Migrants in the Italian Underground Economy


This paper focuses on the typical paths of migrants’ insertion in the informal economy in Italy. It begins with a review of the international debate on the informal economy and ethnic business in order to evaluate the extent to which the current descriptive and explanatory models fit the specificity of the Italian case. When applied to the Italian context they overemphasize the relationship between the informal sector – characterized mainly by self‐employment and ethnic business – and the transformation of the formal labour market due to economic changes – the crisis of the fordist way of production, global restructuring of the manufacturing sector and so on. On the contrary, the underground economy is a long‐standing characteristic in Italy. It is an overall structural element of the Italian economy and a much more complex phenomenon than in other countries. For many reasons, migrants’ insertion in the informal economy in Italy does not produce a new trend but represents an element of continuity in the economic organization and involves documented and undocumented migrants as well as many types of Italian workers.

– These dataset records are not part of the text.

Simulation summary

r2SCAN run on SrCa2LaIr [P2/m], Rh substituting for Ir, 1 in 6 finished: density of states within about 0.4 eV of the Fermi level = 0.713 states/eV per atom
r²SCAN+D3(BJ)+SOC run on ordered Mg0.75Zn0.25La [P4/mmm], neutral V_La defect (8-fold site), calculated in a cell of 32 atoms finished: density of states within about 0.4 eV of the Fermi level = 1.026 states/eV per atom
HISS run on AlMo2 [P-3m1] finished: density of states within about 0.4 eV of the Fermi level = 0.369 states/eV per atom
HSE06 run on ordered CdAs1.75P0.25 [P1] finished: energy of mixing from CdP2 and CdAs2 in the Pna21 structure = 8.418 meV/atom
PBEsol run on Sc4PdNi2Cu [R-3m] finished: density of states within about 0.4 eV of the Fermi level = 0.712 states/eV per atom
PBEsol run on Sn2InMg9 [P4/mmm], Pb_In defect, on 1 of 4 sublattice sites finished: density of states within about 0.4 eV of the Fermi level = 0.392 states/eV per atom
PBEsol run on CrK2OF5 [Cmcm], S_F defect (site 2 of 3), S doping level: 5% finished: net spin moment of the cell = 5 μB, largest spin moment on one atom = 2.004 μB
optB88-vdW run on Hf5AlSn2 [C2/c], neutral Hf vacancy (6-fold site), 32-atom cell finished: density of states within about 0.4 eV of the Fermi level = 0.930 states/eV per atom
r²SCAN+SOC run on NbCu2 [P6/mmm], (11-20) surface, 10.6 Å film finished: density of states within about 0.2 eV of the Fermi level = 0.735 states/eV per atom
r2SCAN run on Cr2Y2C3 [C2/m] finished: volume = 13.4 Å³/atom
HSE06 run on TiMo3N4 [P63/mmc] finished: energy of formation = -0.69 eV/atom
PBEsol run on Cs2SiH6(11-20) slab [P-3m1], 8.6 Å slab finished: electron affinity = 2.08 eV
r²SCAN+D3(BJ) run on Ba5Al6 [P-6m2] finished: density of states within about 0.4 eV of the Fermi level = 0.635 states/eV per atom
PBEsol run on YWB4 [Pbam] finished: calculated gap between filled and empty levels = 0.128 eV
r2SCAN run on Ni4Sc3Y(10-10) slab [R-3m], 5.1 Å slab finished: mean distance to the nearest neighbour = 2.500 Å, distance between the film's outermost nuclei = 4.604 Å, shortest distance between two atoms = 2.351 Å
PBEsol run on Pt2NiZr5 [P-4m2] (remark: doubtful: the cell and its end members may not have kept one structure) finished: energy of mixing from Zr5Pt3 and Zr5Ni3 in the P-4m2 structure = -14.75 meV/atom
LDA run on NiTa [P6_3/mmc], Ag_Ni defect, on 1 of 18 sublattice sites (remark: doubtful: it includes the strain energy of another functional's geometry) finished: substitution energy = 1.65 eV
PBEsol run on KGdTe2 [R-3m], (11-20) surface, 8.9 Å film finished: net moment = 1.75 μB/atom
BLYP run on HfPdCu [I4mm], (110) surface, 11.9 Å film (remark: doubtful: it includes the strain energy of another functional's geometry) finished: surface energy = 1.30 J/m2
HSE06 run on Pt3RuLa2As4 [P-4m2], neutral V_Pt defect (5-fold site), vs. pure elements, 30 atoms/cell (remark: doubtful: it includes the strain energy of another functional's geometry) finished: defect formation energy = 1.91 eV
PBEsol run on TlGdSe2(11-20) slab [R-3m], 6.2 Å slab finished: surface energy = 0.71 J/m2
r²SCAN+SOC run on Zn6Rh3TaHf2 [Cmm2] finished: volume = 15.4 Å³/atom
HISS run on ordered Sr0.2Ca0.8O(010) slab [C2/m], 5.1 Å slab (remark: doubtful: it includes the strain energy of another functional's geometry) finished: surface energy = 1.75 J/m2
SevenNet-0 (machine-learned potential) run on CoLaSr(001) slab [Cmcm], 3.9 Å slab finished: surface energy = 0.41 J/m2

Computed values

When ordered HgSe₀.₂Te₀.₈ (space group I-4, No. 82) is calculated with PET-OMat-S+D3(BJ) (machine-learned potential), the elastic constant C44 is 19.97 GPa.

We ran GGA-PBE on RuRhCo₂ (space group C2/m, No. 12) (+2% biaxial strain in the (100) plane) and found that its longest distance from Rh to its first shell of neighbours is 2.683 Å and its strain normal to the (100) plane is -0.961 %.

{"formula": "tantalum vanadium oxide TaVO₅", "sg": "Cmmm, No. 65", "xc": "PET-MAD-S 1.6 (machine-learned potential)", "volume [Å³/atom]": 17.1, "lab value": "TaVO5 (Pnma): volume = 16.19 Å³/atom (diffraction)"}
{"formula": "WReSe3Te", "sg": "P3m1", "xc": "rev-vdW-DF2", "volume [Å³/atom]": 21.9}
{"formula": "Ga4PAs2Sb", "sg": "Pmm2", "xc": "DFT-PBEsol", "lowest optical phonon at the zone centre (negative if imaginary) [cm⁻¹]": 55.39}
{"formula": "yttrium lutetium aluminum oxide YLuAl₂O₆", "sg": "P3̄m1, No. 164", "case": "uniaxial strain ∥ [0001]: +2.4%", "xc": "DFT-PBEsol", "volume [Å³/atom]": 11.6}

First-principles data

WMoSe4, sheet
functional: GLLB-SC
hole mass (harmonic mean over directions): 0.527 m_e

Cu2O [Pn-3m], +1.5% uniaxial strain along [110]
functional: GW (G0W0@PBE)
theoretical smallest direct gap: 1.045 eV
lab value: unstrained Cu2O (cuprite, Pn-3m): band gap = 2.0 eV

{"compound": "Si2Sb3", "space_group": "#2", "method": "r2SCAN+rVV10", "density [g/cm³]": 5.13, "energy above competing phases [meV/atom]": 61, "cohesive energy [eV/atom]": 3.54, "states at Fermi level [per eV per atom]": 0.08}
{"compound": "InNbRuS5", "space_group": "#1", "method": "r2SCAN+rVV10", "density [g/cm³]": 4.93, "cohesive energy [eV/atom]": 4.77, "states at Fermi level [per eV per atom]": 0.175}
{"compound": "Co6PtAl", "space_group": "R-3m", "method": "r²SCAN", "density [g/cm³]": 9.92, "energy above competing phases [meV/atom]": 130, "cohesive energy [eV/atom]": 4.85, "states at Fermi level [per eV per atom]": 0.62}
{"compound": "Ce3EuErN5", "space_group": "#160", "method": "r²SCAN", "density [g/cm³]": 8.46, "energy above competing phases [meV/atom]": 18, "states at Fermi level [per eV per atom]": 0.69}
{"compound": "defect pyrochlore silver antimonate", "method": "r²SCAN", "density [g/cm³]": 6.78, "energy above competing phases [meV/atom]": -54, "cohesive energy [eV/atom]": 3.94}
{"compound": "Cu2Sn2O5", "space_group": "#2", "method": "r2SCAN+rVV10", "density [g/cm³]": 6.98, "energy above competing phases [meV/atom]": 78, "cohesive energy [eV/atom]": 4.67, "states at Fermi level [per eV per atom]": 0.19}
{"compound": "ZnIn2SnO6", "space_group": "#33", "method": "r2SCAN+rVV10", "density [g/cm³]": 6.78, "energy above competing phases [meV/atom]": 45, "cohesive energy [eV/atom]": 4.58}
{"compound": "FeAlCr2O6", "space_group": "#146", "method": "r2SCAN+U", "density [g/cm³]": 4.93, "energy above competing phases [meV/atom]": 21}
{"compound": "Nb7V2O9", "space_group": "#123", "method": "r²SCAN", "density [g/cm³]": 6.84, "energy above competing phases [meV/atom]": 33, "cohesive energy [eV/atom]": 6.64, "states at Fermi level [per eV per atom]": 0.41}
{"compound": "BaSiBi", "space_group": "P1", "method": "r²SCAN", "density [g/cm³]": 5.54, "energy above competing phases [meV/atom]": 59, "cohesive energy [eV/atom]": 3.67, "states at Fermi level [per eV per atom]": 0.04}
{"compound": "SnGeO3", "space_group": "#148", "method": "r2SCAN+rVV10", "density [g/cm³]": 5.45, "cohesive energy [eV/atom]": 4.94}
{"compound": "CaFe2ScN3", "space_group": "P2/m", "method": "r²SCAN", "density [g/cm³]": 4.37, "energy above competing phases [meV/atom]": 176, "cohesive energy [eV/atom]": 5.10, "states at Fermi level [per eV per atom]": 0.22}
Compound; Space group; Case; Method; Remark; Result
CoSnSi; F-43m; -; MACE-MPA-0 (machine-learned potential); without LO-TO splitting; highest optical phonon frequency at Γ 257 cm-1
Ti6AgGe; P-6m2; -; PET-OMat-S (machine-learned potential); -; V/N 16.7 Å³/atom
ordered Mg0.5Cd0.5Se0.25Te0.75; Fmm2; -; DFT-LDA; -; computed minimum direct band gap 1.271 eV
HgPtCl6; C2/m; +3% uniaxial strain along [001], other dimensions held; RS-DDH; -; computed minimum direct band gap 3.207 eV
CrFe4; I4/mmm; -; PET-OMat-S (machine-learned potential); without LO-TO splitting; highest optical phonon frequency at Γ 295 cm-1
Pd3Cu5; Cmmm; +0.8% uniaxial strain along [001]; HSEsol; doubtful: it relaxed to a cell whose proportions differ from the given one's by over 8%; "density of states within about 0.2 eV of the Fermi energy 0.237 states/eV per atom; strain-induced change in total energy -0.156 meV per atom; σ (uniaxial, tension positive) -0.809 GPa"
ordered K0.5Na0.5MgSi2O5F; C2/m; -4.5% uniaxial strain along [100]; HSEsol; -; computed E_gap 7.16 eV
CoGa2Se4; I-42m; -1.5% biaxial strain in the (001) plane; DFT (PBEsol); -; "ω_max(Γ) of the simulation cell 280.5 cm-1; largest single-site spin moment (m_max) 2.019 μ_B; strain-induced change in total energy 2.407 meV per atom; mean biaxial stress (tension positive) -1.157 GPa"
First-principles data

According to r2SCAN+rVV10, tetragonal (P42/nmc) HfO2 with La on 6.25% of the cation sites and Ta on 6.25% of the cation sites (clamped to the polar phase's (001) plane at 0% biaxial strain, in its own lowest orientation, one quasi-random Hf28La2Ta2O64 cell) (remark: the tetragonal cell is distorted, and is tetragonal only on average) has an ECN of La of 7.5, a mean interatomic distance from La to its bonded neighbors of 2.408 Å, an ECN of Hf of 6.4, a mean interatomic distance from Hf to its bonded neighbors of 2.125 Å, an ECN of Ta of 5.7 and a mean interatomic distance from Ta to its bonded neighbors of 1.989 Å.
According to transition-state theory on optB88-vdW//r2SCAN+rVV10, the reaction RuO4 → RuO3* + O* at a full inhibitor layer of thiophene (bound by thiophene → C4H4S*; 2.5 per nm²) on bare Ru(0001) (1.57 nm² cell, gas at 10 Pa) (remark: not checked against measurements; an unconfirmed saddle; other bonds change too; with estimated vibrations) has a common logarithm of the rate coefficient for the reverse process (per second) at 250 °C of 5.1.
At the ωB97M-V//ωB97X-D3(BJ) level, the gas-phase dissociation AlCl2(hfac)⁻ → AlCl(hfac) + Cl⁻ (hfac: hexafluoroacetylacetonato) (remark: not checked against measurements) shows an energy change on dissociation at 0 K of 3.82 eV.
According to optB88-vdW//r2SCAN+rVV10, the reaction [C5H7O2]* + Mo(PhEt)2 → [C5H7O2]Mo(PhEt)* + PhEt (Mo(PhEt)2 = bis(ethylbenzene)molybdenum) at a full inhibitor layer of acetylacetone (enol) (bound by Hacac → C5H7O2* + ½ H2; 3.3 per nm²) on bare (110) face of molybdenum (in-plane cell area 1.54 nm²) (remark: not checked against measurements) has a ΔE_rxn (separated reactants → separated products) of 1.38 eV.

Computed values

DFT (PBEsol) predicts that Ca2Pb2Te3S (I4/mmm) has an average volume per atom of 30.7 Å3/atom.

r2SCAN meta-GGA predicts that LaYBi (#129) has an average volume per atom of 32.8 Å3/atom.

PET-OMAD-S (machine-learned potential) gives Ti3MoCu2 (P4/mmm) an average volume per atom of 14.5 Å3/atom.

PET-OMAD-S (machine-learned potential) predicts that Sc2Pt11AuIn2 (#139) has an average volume per atom of 15.8 Å3/atom.

r2SCAN meta-GGA gives SrBeAsH (#156) an average volume per atom of 16.3 Å3/atom.

r2SCAN meta-GGA predicts that V2PdNi (Cmmm) has an average volume per atom of 12.7 Å3/atom.

PET-MAD-S 1.6 (machine-learned potential) predicts that PbGeSn4S4TeSe (#8) has an average volume per atom of 28.0 Å3/atom.

r2SCAN+D3(BJ) predicts that Mg6Pt5Ag (#10) has an average volume per atom of 15.5 Å3/atom.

First-principles data

With r2SCAN, we obtain for the (10-11) face of hexagonal WRu3 (P63/mmc) (top layer 2 Ru, then WRu) an E_vac − E_F of 4.44 eV.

On the other hand, this paper highlights the central role of the institutional framework – immigration policies and their implementation – in the context of the formal and actual constraints which inform immigrants’ strategies of incorporation into the formal/informal labour market. The implementation of the institutional framework, by different branches of the public administration and by the judicial system, interacts with immigrants’ economic strategies and generates mobile borders between different types of informal arrangements, as well as between the informal and illegal economy. Taking into account the structural and geographical characteristics of each economic sector, the economic institutional framework, the legal framework and the decision‐making processes that produce them, it is possible to reconsider the concept of the informal economy and to re‐evaluate its role in the most important explanatory models.